Getting a taste of juicy tomatoes comes with a steep price tag in India these days. According to 33-year old New Delhi resident Nirmola Sharma, prices have quadrupled since June."It used to cost about 15 to 20 rupees ($0.25-$0.35) a kilogram, now it is about 80 to 100 rupees ($1.30-$1.65)."
Sharma, who shops for a family of five, had hoped the new government would do something to curb the stubbornly high food prices, but sees no respite to date. Instead, her monthly food bill jumped more than 60 percent from a year ago.
Sharma's experience with skyrocketing prices underscores the inflation risk in India, which remains a headache for policymakers. This week brings further clues on the state of price pressures as the government prepares to release data on consumer prices and wholesale prices for July.

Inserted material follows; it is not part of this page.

misses. On metals the outcome was right for 42 of 43 molecules that react on heating, and 18 of 27 that leave whole, which misses. Another 5 of its slowest cases hadn't ended. No rate was checked for a precursor of Mo, Ru or Hf, on a native oxide, or for any precursor on a layer.", "The layer is one packing in a small periodic cell, on an ideal slab, and a missing molecule repeats in every cell. A real layer has a range of gaps, and boundaries and dirt, and can spread aside to make room. A co-reactant can also change it, as by hydrolysing a silane's remaining ligands. So these numbers don't say whether a real film grows. No barrier in a layer has been checked against a measurement.", "Forty cases on layers were searched again, from another seed and with twice the effort. In r²SCAN+rVV10, 76 bound states moved by 0.06 eV on average (5% of the binding), and three were lower by 0.2 to 0.9 eV. 126 reactions' tops moved by 0.15 eV (13% of their mean distance from the gas's level): 12 were lower by 0.2 to 1.3 eV, and 14 higher by 0.2 to 1.0. So the fastest rate at 250 °C moved over a hundredfold on 17 of 75 faces. Both searches share their potentials and their rules for sites, and can miss the same path.", "Outside the rates, energies are electronic ones, extrapolated to no smearing, with no zero-point, thermal or entropy terms and no spin–orbit coupling. They hold for this slab and coverage, and the slab's size wasn't varied for this case.", "These are calculated steps on ideal slabs, and no forecast of whether or where a film grows, even where the methods agree. A rule that we built on such steps called 22 of 50 published cases of selective deposition rightly (44%), where always saying “no selectivity” gets 25.", "In a test in r²SCAN+rVV10, six layers of TiN(100) bound each of 12 whole adsorbates less strongly than these four do, by 1 to 11% (0.09 eV on average)."], "on_the_full_layer": {"the_layer_alone": {"room_above_the_roomiest_site_Å": 2.9, "work_function_eV": 2.48, "dipole_e_Å": 0.0}, "binding": {"doubts": ["Some of these results are doubtful; see the notes after them."], "value": {"quantity": "adsorption energy of the whole precursor, which is negative where it binds", "eV": {"r²SCAN+rVV10": -2.77, "optB88-vdW": -2.55, "rev-vdW-DF2": -2.27}, "agreement": "The slab's 3 methods with dispersion agree on the sign, and span 0.50 eV, or 18% of r²SCAN+rVV10's value."}, "held_by": "the charge that it has traded with the surface, with no bond or hydrogen bond, going by distances", "shortest_distances_Å": {"its Cl to an inhibitor's H": 2.6}, "height_of_its_Mo_above_the_undisturbed_layer's_highest_heavy_atom_Å": 2.1, "bader_charge_of_the_bound_molecule_e": -0.91, "notes_on_the_results": {"doubts": ["The bound precursor is partly or wholly an ion, with no bond to the face or the layer. Such ions repel, so this binding holds only for about one to a cell, and doesn't show that they would fill the sites. No hybrid checked that transfer of charge, which semilocal functionals tend to overstate."]}}, "reactions": [{"sort": "scission of its Mo–Cl bond", "equation": "MoOCl₄ → MoOCl₃* + Cl*", "outcome": "DFT converged a saddle, which in the learned potential leads from the whole precursor to the products. On the way in between the inhibitors, the potential found no hump that lay above both its own top of the reaction and a level 1.1 eV under the gas.", "doubts": ["Some of these results are doubtful; see the notes after them."], "values": [{"quantity": "energy of the saddle, from the layer and the gas apart", "eV": {"r²SCAN+rVV10": -1.9, "optB88-vdW": -1.64, "rev-vdW-DF2": -1.3}, "agreement": "The slab's 3 methods with dispersion agree on the sign, and span 0.60 eV, or 32% of r²SCAN+rVV10's value."}, {"quantity": "barrier, from the bound precursor to the saddle", "eV": {"r²SCAN+rVV10": 0.87, "optB88-vdW": 0.91, "rev-vdW-DF2": 0.97}, "agreement": "The slab's 3 methods with dispersion span 0.10 eV, or 11% of r²SCAN+rVV10's value."}, {"quantity": "that top less the same reaction's on the clean face, each from its own reactants apart, in its own cell and at its own best site, which needn't be the same one", "eV": {"r²SCAN+rVV10": 3.56, "optB88-vdW": 3.12, "rev-vdW-DF2": 3.17}, "agreement": "The slab's 3 methods with dispersion agree on the sign, and span 0.44 eV, or 12% of r²SCAN+rVV10's value."}, {"quantity": "reaction energy with all the products on the surface, from the layer and the gas apart", "eV": {"r²SCAN+rVV10": -2.62, "optB88-vdW": -2.35, "rev-vdW-DF2": -2.0}, "agreement": "The slab's 3 methods with dispersion agree on the sign, and span 0.62 eV, or 24% of r²SCAN+rVV10's value."}], "notes": ["optB88-vdW's values are less sure, since the program warned of the products on the surface (density in vacuum).", "rev-vdW-DF2's values are less sure, since the program warned of the products on the surface (density in vacuum)."], "states": [{"state": "the reaction's top", "energy_eV": -1.9, "lengths_Å": {"Mo241–Cl243": 3.11, "Cl243–Ti140": 2.62}, "height_of_its_Mo_above_the_undisturbed_layer's_highest_heavy_atom_Å": 1.2, "bonded_neighbours_Å": {"Ti140": "N146 2.10, N142 2.11, N145 2.12, N158 2.13, N120 2.15, Cl243 2.62", "Mo241": "O242 1.65, Cl246 2.30, Cl245 2.32, Cl244 2.36", "Cl243": "Ti140 2.62"}, "bader_charges_e": {"Ti140": 1.94, "Mo241": 2.08, "Cl243": -0.72}, "moments_muB": {"cell": 1.4, "Ti140": 0.02, "Mo241": 1.11, "Cl243": 0.01}, "work_function_eV": 3.94, "dipole_e_Å": -1.44}, {"state": "the products on the surface", "energy_eV": -2.62, "lengths_Å": {"Mo241–Cl243": 5.17, "Cl243–Ti140": 2.31}, "height_of_its_Mo_above_the_undisturbed_layer's_highest_heavy_atom_Å": 2.9, "bonded_neighbours_Å": {"Ti140": "N142 2.11, N146 2.11, N158 2.12, N145 2.14, N120 2.18, Cl243 2.31", "Mo241": "O242 1.67, Cl246 2.33, Cl245 2.33, Cl244 2.35", "Cl243": "Ti140 2.31"}, "bader_charges_e": {"Ti140": 1.97, "Mo241": 1.97, "Cl243": -0.64}, "moments_muB": {"cell": 1.76, "Ti140": 0.0, "Mo241": 1.43, "Cl243": 0.0}, "work_function_eV": 4.49, "dipole_e_Å": -1.99}], "positions_Å": {"the reaction's top": "N120 10.69 5.36 10.30; Ti140 10.69 5.35 12.44; N142 8.71 6.05 12.30; N145 10.02 3.34 12.41; N146 12.69 4.72 12.29; N158 11.36 7.38 12.43; Mo241 10.87 4.80 18.13; O242 12.23 4.45 18.99; Cl243 10.75 5.26 15.05; Cl244 9.91 2.68 17.72; Cl245 11.09 7.10 17.90; Cl246 9.30 5.16 19.77"}, "notes_on_the_results": {"doubts": ["Its product has a MoOCl₃ with no bond to the face or the layer. Whether that would stay wasn't calculated.", "The program warned of the electronic state or energy of the reaction's top (changed spin).", "The program warned of the electronic state or energy of the products on the surface (density in vacuum)."]}}, {"sort": "an attack at the N that anchors the inhibitor, with a ligand going to the face's Ti", "equation": "[C₅H₄N]* + MoOCl₄ → Cl* + [C₅H₄N]MoOCl₃*", "outcome": "Its products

According to poll from Reuters, the consumer price index (CPI) due on Tuesday is expected to show a rise of 7.4 percent from the year ago period compared to a 7.3 percent gain in June, while the wholesale price index is expected to climb an annual 5.1 percent in July compared to a 5.4 percent increase in June.
But some analysts have targets of over 8 percent on-year rise for the CPI, on the back of costlier vegetables and a delayed monsoon season.
According to a note by DBS, vegetable prices were up 25 percent year on year in July, which will be felt the most among low-income households who spend the bulk of their income on food staples.
Meanwhile, although the recent monsoon season has improved,the rainfall levels remain around 17 percent below average, according to IHS Global Insight.
"This could reduce crop yields and push up prices for keyfood staples," said Rajiv Biswas, IHS chief economist for Asia Pacific, who sees July CPI at 7.9 percent.